A strong agriculture economy, flat prices for consumers, slight wage increases and employment gains in the western half of the district _ which stretches from Montana to Michigan's Upper Peninsula _ are the bright spots in the bank's forecast.
On the down side, manufacturing is expected to remain flat while the home building industry continues to slide.
Unemployment rates are high throughout the district, and aren't expected to fall. "It's still a job market that's going to be more difficult for the employee than the employer," said associate economist Bob Grunewald.
Unemployment rates are forecast to remain highest in the district's eastern states in 2010, including 8 percent in Minnesota, 7.5 percent in Wisconsin and 13.2 percent in the Upper Peninsula. Minnesota is forecast to lose another 11,000 jobs, the most in the district.
The district's western states have fared better in the recession. That should continue with unemployment rates of 4.6 percent in North Dakota, 4.8 percent in South Dakota and 7.2 percent in Montana in 2010, according to the forecast.
In fact, the total number of people working is forecast to increase in Montana and the Dakotas while staying about flat in Wisconsin and continuing to fall in the Upper Peninsula and Minnesota. Total employment can increase without changing the unemployment rate when people who had given up trying to find a job start looking again.
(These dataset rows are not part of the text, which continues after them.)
First-principles data

a-HfO2 with a surface OH coverage of 6.7 per nm², reaction O-H* + Hf(OtBu)4 → O-Hf(OtBu)3* + tBuOH (Hf(OtBu)4 = tetrakis(tert-butoxo)hafnium) at a full inhibitor layer of aniline (bound by aniline + OH* → C6H6N* + H2O; 4.2 per nm²), less one molecule per cell,, slab cell with a surface area of 1.19 nm² by r2SCAN+rVV10 (remark: a surface atom is drawn up, over an unknown barrier; an unconfirmed saddle; one patch of a glass that a learned potential made) => q_Bader of the reacting H atom at the transition state 0.61 e, q_Bader of the reacting Hf atom at the transition state 2.68 e
amorphous Si3N4 with 4.3 NH2 and 4.3 NH per 100 Å² of surface, reaction N-H* + Mo(NtBu)2(NMe2)2 → N-Mo(NtBu)2(NMe2)* + HNMe2 (Mo(NtBu)2(NMe2)2 = bis(tert-butylimido)bis(dimethylamido)molybdenum) at a full inhibitor layer of acetic acid (bound by AcOH + NH2* → C2H3O2* + NH3; 4.3 per nm²), less one molecule per cell,, slab cell with a surface area of 1.16 nm² by r2SCAN+rVV10 (remark: an unconfirmed saddle; one patch of a glass that a learned potential made; the slab has a lower form) => q_Bader of the reacting H atom at the transition state 0.46 e, q_Bader of the reacting Mo atom at the transition state 2.26 e
a-SiO2 with a surface OH coverage of 4.1 per nm², reaction O-H* + Ru(acac)2(CO)2 → O-Ru(acac)(CO)2* + Hacac (Ru(acac)2(CO)2 = bis(acetylacetonato)dicarbonylruthenium) at a full inhibitor layer of acetic acid (bound by AcOH + OH* → C2H3O2* + H2O; 3.4 per nm²), less one molecule per cell,, slab cell with a surface area of 1.45 nm² by r2SCAN+rVV10 (remark: one patch of a glass that a learned potential made; the slab has a lower form) => q_Bader of the reacting H atom at the transition state 0.68 e, q_Bader of the reacting Ru atom at the transition state 1.41 e
a-Al2O3 with a surface OH coverage of 7.2 per nm², reaction O-H* + HfCp(OMe)3 → O-Hf(OMe)3* + CpH (HfCp(OMe)3 = (cyclopentadienyl)trimethoxohafnium), slab cell with a surface area of 1.11 nm² by r2SCAN+rVV10 (remark: crowded by its periodic images; one patch of a glass that a learned potential made; other bonds change too; the slab has a lower form) => q_Bader of the reacting H atom at the transition state 0.41 e, q_Bader of the reacting Hf atom at the transition state 2.68 e
a-TiO2 with a surface OH coverage of 4.1 per nm², reaction O-H* + HfCpCl3 → O-Hf(C5H5)Cl2* + HCl (HfCpCl3 = trichloro(cyclopentadienyl)hafnium), slab cell with a surface area of 1.46 nm² by r2SCAN+rVV10 (remark: one patch of a glass that a learned potential made) => q_Bader of the reacting H atom at the transition state 0.47 e, q_Bader of the reacting Hf atom at the transition state 2.44 e, q_Bader of the reacting Cl atom at the transition state -0.52 e
clean W(110), reaction C5H5* + H* → CpH (ligand's removal by adsorbed hydrogen; following CpH → C5H5* + H*), lateral cell area of 1.13 nm² by r2SCAN+rVV10 => Bader charge of reacting H (TS) -0.16 e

First-principles data

AgInSe2 (R-3m), Sc substituting for Ag, 14.3% Sc by LDA → DOS within ~0.4 eV of E$_F$ 0.183 states/eV per atom
tetragonal FePd$_3$ (I4/mmm), Ni$_\text{Fe}$, substitution level 1/8 by PBEsol → DOS within ~0.4 eV of E$_F$ 0.984 states/eV per atom, spin polarization P close to the Fermi level -32.24 %, total spin moment m$_s$ of the cell 29.77 μB, maximum spin magnetic moment on a single atom 3.291 μB
Ba2CuN2 (I4/mmm) by vdW-DF3-opt1 → DOS within ~0.4 eV of E$_F$ 0.586 states/eV per atom
hexagonal Nb$_4$InGaB$_2$ (P$\bar{6}$m2) by OFR2 → DOS within ~0.4 eV of E$_F$ 0.336 states/eV per atom
K8Na3Tl13 (R-3m), Sr substituting for K (12-fold site), 1 in 8 by PBEsol → DOS within ~0.4 eV of E$_F$ 0.310 states/eV per atom
monoclinic Pt$_4$SSe$_5$Te$_2$ (Pm), neutral V$_\text{Pt}$ (next to 1 S, 3 Se and 2 Te), 24 atoms/cell by r²SCAN+D3(BJ) → DOS within ~0.4 eV of E$_F$ 0.297 states/eV per atom
tetragonal Sr$_2$Pd$_4$P$_3$Sb (P$\bar{4}$m2), Cd$_\text{Sb}$, substitution level 1/4 by WC → DOS within ~0.4 eV of E$_F$ 0.502 states/eV per atom
TaMoS3Se (P-3m1) by rMS-RPBEl → DOS within ~0.4 eV of E$_F$ 0.320 states/eV per atom
rhombohedral V$_4$Mo$_3$ (R$\bar{3}$m), neutral Vac$_\text{Mo}$ (next to 8 V), 28 atoms/cell by r²SCAN-L → DOS within ~0.4 eV of E$_F$ 1.006 states/eV per atom
cubic ScRuNiZn (F$\bar{4}$3m), Hf$_\text{Sc}$, substitution level 1/8 by HSE12s → DOS within ~0.4 eV of E$_F$ 0.377 states/eV per atom
monoclinic La$_2$AgSi (P2$_1$/m), neutral V$_\text{Ag}$, 32 atoms/cell by PBEsol → DOS within ~0.4 eV of E$_F$ 1.019 states/eV per atom
orthorhombic Ti$_2$VGe$_6$ (C222), neutral Vac$_\text{Ti}$, 36 atoms/cell by vdW-DF3-opt2 → DOS within ~0.4 eV of E$_F$ 0.474 states/eV per atom
Sr3Ni3Ga4 (R3m) by vdW-DF-cx (remark: doubtful: the average over energy may be far from the value at the Fermi level itself, and can even change the other way) → DOS within ~0.4 eV of E$_F$ 0.522 states/eV per atom
Nb2Al (I4/mcm) by PBEsol → DOS within ~0.4 eV of E$_F$ 0.725 states/eV per atom
cubic TiAl$_3$, Ir$_\text{Ti}$, dopant: Ir, 11.1% by PBEsol → DOS within ~0.4 eV of E$_F$ 0.511 states/eV per atom
trigonal Ti$_5$NbC$_2$N$_4$ (P3m1), neutral V$_\text{C}$ (site 1 of 2), 48 atoms/cell by r2SCAN (remark: doubtful: the cells may differ in a second way, such as a distortion that only some of them made, so their differences needn't come from the stated change) → DOS within ~0.4 eV of E$_F$ 0.354 states/eV per atom
Mg2ScTi3S8 (R-3m), neutral Ti vacancy, 28-atom cell by HSE06 → DOS within ~0.4 eV of E$_F$ 0.196 states/eV per atom
cubic Cu$_7$Al (Fm$\bar{3}$m), Pb$_\text{Al}$, substitution level 1/4 by HSE06 → DOS within ~0.4 eV of E$_F$ 0.214 states/eV per atom
rhombohedral MoAl$_5$ (R32) by LDA → DOS within ~0.4 eV of E$_F$ 0.265 states/eV per atom
PdNi5Se8 (I-4m2) by r2SCAN → DOS within ~0.4 eV of E$_F$ 0.573 states/eV per atom
Ti2W2N3 (I4/mmm) by HISS → DOS within ~0.4 eV of E$_F$ 0.244 states/eV per atom
tetragonal CrIr$_8$ (I4/mmm), Zn$_\text{Ir}$ (next to 1 Cr and 11 Ir), substitution level 1/24 by vdW-DF2 → DOS within ~0.4 eV of E$_F$ 0.925 states/eV per atom
SnGe11 (Pmm2), neutral Li interstitial, 24-atom cell by r2SCAN → DOS within ~0.4 eV of E$_F$ 0.205 states/eV per atom
tetragonal TiAu$_4$Zn$_3$ (P4/mmm), neutral V$_\text{Ti}$, 32 atoms/cell by PBEsol → DOS within ~0.4 eV of E$_F$ 0.496 states/eV per atom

Grunewald said the western states benefit from a focus in agriculture, mining and oil drilling. Minnesota and Wisconsin generally track the national economy, he said, while Michigan follows the auto and tourism industries.
The Federal Reserve's economists used surveys of hundred of business leaders throughout the district and their own statistical models to come up with their forecast.
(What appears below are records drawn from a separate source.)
Simulation summary

Q: What does rev-vdW-DF2 give for HfTaSSe<sub>3</sub> (P3m1, #156)?
A: The density of states N(E) averaged over approximately E<sub>F</sub> ± 0.4 eV is 0.340 states/eV per atom.

Q: What does r2SCAN give for MgCd<sub>2</sub>Zn<sub>3</sub>O<sub>6</sub> (Cm, #8) (under biaxial strain of +1.2% in the (100) plane)?
A: The harmonic mean of the directional hole effective masses is 0.601 m₀, the strain-induced change in total energy is 1.590 meV atom⁻¹ and the ⟨σ<sub>∥</sub>⟩ (tension positive) is 1.651 GPa.

Task: estimate the PBE+D3(BJ) result for ordered Hf<sub>0.5</sub>Zr<sub>0.5</sub>Cl<sub>4</sub> (P2, #3) (under biaxial strain of -1.5% in the (001) plane) (remark: doubtful).
Answer: harmonic mean of the directional hole effective masses 1.944 m₀

Q: What does PBEsol give for InGa2Al3As6 (Pm)?
A: The unit cell dimension a is 7.046 Å, the lattice constant b is 4.065 Å, the c-axis length is 9.958 Å, the crystal density is 4.568 g/cm3, the average distance from each atom to its closest neighbor is 2.471 Å and the conventional-cell β is 90.05 degrees.

Q: What does PBEsol+U give for K2LiVS4 (Fddd) (-2% biaxial strain in the (001) plane)?
A: The calculated min. direct gap is 1.695 eV.

Task: estimate the PBEsol result for a two-dimensional structure of AuHO<sub>2</sub> (uniaxial strain ε<sub>xx</sub> = -1.5%, x ∥ shortest lattice vector) (remark: doubtful).
Answer: E<sub>vac</sub> − E<sub>CBM</sub> 5.0 eV

Q: What does MACE-MPA-0 (machine-learned potential) give for Co<sub>2</sub>NiCu<sub>2</sub> (R3m, #160)?
A: The polycrystalline shear modulus in the Voigt-Reuss-Hill approximation is 77.60 GPa, the aggregate Young's modulus Y (VRH) is 201.9 GPa, the c<sub>11</sub> is 302.6 GPa, the c<sub>12</sub> is 120.4 GPa, the c<sub>13</sub> is 91.66 GPa and the c<sub>33</sub> is 312.5 GPa.

Task: estimate the optB86b-vdW result for Pb<sub>2</sub>F<sub>2</sub>ClBr (P4mm, #99) (uniaxially strained by -3% along [100]).
Answer: conduction-band effective mass 0.46 m₀

Q: What does PBE+D3(BJ) give for 1T-SnSe2 (P-3m1) (+2.25% shear strain between [11-20] and [1-100]) (remark: doubtful: the gap is so narrow that the bands may be inverted)?
A: The harmonic mean of the directional hole effective masses is 0.607 m₀.

Task: estimate the LDA result for Ba<sub>2</sub>GaSbS<sub>6</sub> (Fm-3m, #225).
Answer: volume 23 Å^3/atom

Task: estimate the MACE-MPA-0 (machine-learned potential) result for Hf<sub>2</sub>GeSiO<sub>8</sub> (Cmmm, #65).
Answer: lowest optical phonon frequency at Γ (imaginary shown as negative) 54.72 cm⁻¹

Task: estimate the revTPSS result for SnC (P6<sub>3</sub>mc, #186).
Answer: calculated band-gap energy 0.6 eV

Computed values

γ-indium(II) selenide by vdW-DF3-opt2 → volume 29.5 Å³/atom
pyrite-type rhodium diselenide by HSEsol → volume 17.5 Å³/atom; vs experiment: volume = 17.84 Å³/atom (diffraction)
CsLaP4O12 (P21) by LAK → volume 16.5 Å³/atom; vs experiment: volume = 16.23 Å³/atom (293 K, diffraction)
orthorhombic molybdenum hemicarbide by vdW-DF3-opt2 → volume 12.4 Å³/atom
CdSc2S4 thiospinel by DFT (LDA) → volume 21.0 Å³/atom
double perovskite Cs2TlAgBr6 by optB88-vdW → volume 34.8 Å³/atom
wolframite-type magnesium tungsten oxide (P2/c) by B3LYP → volume 11.2 Å³/atom; vs experiment: volume = 10.98 Å³/atom (diffraction)
KBaB5O9 (P21/c) by AM05 → volume 12.7 Å³/atom; vs experiment: volume = 12.29 Å³/atom (296 K, diffraction)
Pd$_3$Te$_2$Se$_2$ in #8
functional: DFT (r2SCAN)
cell volume per atom: 21.6 A^3/atom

formula	system	theory	remark	O 1s XPS binding energy shift (initial-state approximation) referenced to the mean of all O sites in the defect-free film [eV]	initial-state O 1s core-level binding energy shift relative to the same atom in the defect-free structure [eV]
InGaZnO4 quenched into the amorphous state at 3 K ps⁻¹	O atom (bonded to 1 In, 2 Ga and 1 Zn; to 1 In and 2 Ga without the defect; 2.45 Å from the defect) at interstitial H (charge -1; as H on metal; nearest metals In at 1.8 Å, Ga at 2.1 Å, Ga at 2.6 Å, Ga at 2.8 Å and Ga at 2.8 Å)	r²SCAN	not checked against measurements; a learned potential made the glass; usually not the lowest form at this charge; includes a lasting rearrangement of the glass; without the cell's charged background, about 0.2 eV higher per unit of positive charge; with the core hole its sign may differ	-0.16	-0.22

DFT results

compound  symmetry  case  functional  remark  result  experiment
cubic CeO₂  -  -  PET-OMat-S+D3(BJ) (machine-learned potential)  -  volume 13 Å³/atom  volume 13.19 Å³/atom (295 K, diffraction)
TaSr₂NO₃  Cmcm  -3.6% biaxial (010) strain at constant perpendicular cell length  r²SCAN+rVV10  -  energy relative to the unstrained cell 45.57 meV/atom; mean in-plane stress, positive in tension -15.12 GPa  -
ZnZr₃C  Pm3̄m  -  r²SCAN-L  -  formation energy -0.5 eV/atom  -
In₂AgS₃I  Cm  -  MACE-MPA-0+D3(BJ) (machine-learned potential)  without LO-TO splitting  highest zone-center phonon 315 cm-1  -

Business leaders remain pessimistic about next year, but were slightly less downbeat than they were going into 2009, according to the forecast. Fifty-eight percent were pessimistic about 2010, down from 70 percent going into 2009.
Those in the Minneapolis-St. Paul metro area and in northwestern Wisconsin were the most pessimistic, while more than half in North Dakota were optimistic about the coming year.
When asked why some business leaders seemed so dour when economic indicators showed signs of a recovery, Madden said, "It's hard to be optimistic after you've had a bad year."
Madden cautioned that economic models, including those used by the Federal Reserve, are less accurate during economic turning points, so the 2010 predictions "may be overly pessimistic."
It turned out that last year's predictions weren't pessimistic enough. Nonfarm employment fell much faster than predicted as employers shed jobs in nearly every sector in the district, with manufacturing and construction leading the way. Only education and health care added jobs in 2009.
Madden said economists at the Minneapolis bank didn't compare their 2010 forecast to Fed forecasts for other parts of the country.